Last week, we introduced Taleb’s definition of black swans; rare, unpredictable ‘unknown unknowns’ in military terms, with major impacts, exploring historical examples that reshaped society post-event. This week I’m going to introduce a fictional black swan and how to react to them but before that the unpredictable part of Taleb’s definition needs some modifications. True black swans by Taleb definition are not only rare but practically non-existent outside of natural disasters such as earthquakes. To discuss a black swan, I am going to change the definition a bit and say these events are unpredictable to most observers but predictable or at least imaginable to some. Taleb would likely call them grey swans. For instance, Sputnik was known to the Soviets, but an intelligence failure and complete surprise to the rest of the world. Nikola Tesla anticipated the iPhone 81 years ahead of time. 9/11 was known to the perpetrators and was an intelligence failure. Staging a significant part of your naval fleet in Pearl Harbor during a world war and forgetting to surveil the surrounding area is not a black swan, just incompetence.
With that tweak out of the way, we’ll explore in Part II where Taleb discusses strategies to mitigate a black (grey) swan’s major impacts with a fictional example. His strategies can be applied to pre-swan events as well as post-swan. Pre-swan planning in business is called contingency planning, risk management, or, you guessed it, black swan planning. They include prioritizing redundancy, flexibility, robustness, and simplicity, as well as preparing for extremes, fostering experimentation, and embracing antifragility.
Imagine a modern black swan: a relentless AI generated cyberattack cripples the Federal Reserve and banking system, wiping out reserves and assets. Industry and services collapse nationwide and globally as capital evaporates, straining essentials, with recovery decades away if ever. After the shock comes analysis and damage reports, then the rebuilding begins.
The Treasury, with no liquid assets, must renegotiate debt to preserve global trust. Defense capabilities are maintained at a sufficient level, hopefully hardened, to protect national security, while the State Department reimagines the world to effectively bolster domestic production and resource independence while keeping the wolves at bay.
Non-essential programs, from expansive infrastructure projects, research, federal education initiatives, all non-essential services are shelved, shifting priorities and remaining resources to maintaining core social and population safety nets like Social Security and Defense. Emergency measures kick in: targeted taxes on luxury goods and wealth are imposed to boost revenue and redirect resources. Tariffs encourage domestic production and independence.

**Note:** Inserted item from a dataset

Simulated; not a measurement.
{"formula": "Mg(VO)2(PO4)2", "space_group": "C2/m", "property": "effective masses", "method": {"name": "r²SCAN+U without spin–orbit coupling or phonons, as the bare bands' conductivity masses, averaged over each edge's carriers at 300 K", "program": "The DFT code and BoltzTraP2 26.3.1"}, "notes": ["A carrier's mass is the harmonic mean over directions.", "The distance to the next band is the least at one k-point, among the states within 0.1 eV of the edge.", "The moments are held in their order, which a real crystal may have lost at 300 K. Another order, even of nearly the same energy, can halve or double a heavy mass.", "Values are capped at 50 mₑ. A heavier mass is only rough, and the interpolation's noise can make it far too light.", "These masses can depend strongly on the U, and with the same U two codes differed by a quarter in one of our tests. Real carriers in such a crystal may hop as small polarons, which are left out.", "The remaining notes are on the crystal's structure and ground state.", "r²SCAN+U can choose the wrong magnetic order, or give one to a crystal that really has none.", "A U can give moments to a compound with one d electron that really has none, as it does the metal SrVO₃, and VO₂, whose ions really pair."], "caution": "Some of these results are doubtful; see the notes after them.", "structure": {"cell": {"a": 8.989, "b": 8.792, "c": 4.648, "beta": 94.94}, "sites": [["Mg", "2a", 0, 0, 0], ["V", "4i", 0.2472, 0, 0.5855], ["P", "4h", 0, 0.2523, 0.5], ["O", "4i", 0.2053, 0, 0.2416], ["O", "8j", 0.0926, 0.147, 0.7179], ["O", "8j", 0.1038, 0.3459, 0.3293]], "relaxed_in": "r²SCAN+U (U = 1 eV on V)", "starting_structure": "a calculated one from the Materials Project"}, "values": {"electron_mass_mₑ": 24, "electron_masses_by_direction_mₑ": {"along c": 10, "normal to the bc plane": 45, "along b": "over 50"}, "electron_density_of_states_mass_mₑ": 16, "effective_density_of_conduction_states_at_300_K_per_cm3": 1.6e+21, "distance_to_the_next_conduction_band_of_its_spin_eV": 0.02, "hole_mass_mₑ": 44, "hole_masses_by_direction_mₑ": {"along b": 18, "along a": "over 50", "normal to the ab plane": "over 50"}, "hole_density_of_states_mass_mₑ": 19, "effective_density_of_valence_states_at_300_K_per_cm3": 2.2e+21, "distance_to_the_next_valence_band_of_its_spin_eV": 0.17}, "ground_state": {"method": "r²SCAN+U", "program": "dft", "energy_above_hull_meV_per_atom": 33, "magnetic_order": "antiferromagnetic"}, "notes_on_the_results": {"notes": ["Electrons: 10.5 mₑ along c, 45.2 normal to the bc plane and 110 along b, with a harmonic mean of 23.8. Their density-of-states mass, with all bands and valleys, is 16.2 mₑ. At the edge's own wavevector, the next band of its spin lies 0.09 eV higher. Among the states within 0.1 eV of the edge, that vertical distance falls to about 0.02 eV.", "Holes: 17.9 mₑ along b, 93 along a and 1100 normal to the ab plane, with a harmonic mean of 44.4. Their density-of-states mass, with all bands and valleys, is 19.4 mₑ. At the edge's own wavevector, the next band of its spin lies 0.22 eV lower. Among the states within 0.1 eV of the edge, that vertical distance falls to about 0.17 eV.", "The gap of these bands, 2.04 eV, is well under HSE06's, 3.73, but HSE06 can overstate the gaps of such compounds, so either may be the nearer.", "The magnetic cell is twice as large as the crystal's primitive cell. That folds the bands, so the next band can be the same one, brought from another wavevector.", "The remaining notes are on the crystal's structure and ground state.", "The crystal lies 33 meV per atom above another structure of this formula, one built by analogy with a form of NiV₂P₂O₁₀, in space group P2_1/c."], "on_the_method": {"known_error": "We have no test on magnets or on bands as narrow as its electrons' and holes', whose masses depend strongly on the functional and the U, and whose real carriers often hop as small polarons."}}, "run_times": {"this_property": ["r²SCAN+U single point with band energies, 5 runs (30 atoms, 108 k-points, spin-polarised): from 16 s (bands at 1 k-point) to 89 s (bands at 320 k-points) on 16 vCPUs (AMD EPYC), summing to 4.4 min.", "BoltzTraP2, band interpolation and Boltzmann transport (30 atoms, 12 bands, 187 irreducible k-points): 6 s on 4 vCPUs (AMD EPYC).", "Together these used 71 vCPU-minutes."]}}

Federal funding to states and localities is reduced to a trickle. States and municipalities must take ownership of essential public services such as education, water, roads, and public safety. The states are forced to retrench and innovate, turning federal scarcity into local progress.
Looking ahead, resilience becomes the first principle. Diversification takes center stage, with the creation of a sovereign wealth fund based on assets like gold, bitcoin, and commodities, bolstered by states that had stockpiled reserves such as rainy-day funds, ensuring financial stability. Local agriculture, leaner industries and a realigned electrical grid, freed from federal oversight, innovate under pressure, strengthening a recovery. Resilience becomes antifragility, the need to build stronger and better in the face of adversity. And finally, the government must revert to its Lockean and Jeffersonian roots, favoring liberty and growth over control, safety, and stagnation: anti-fragility.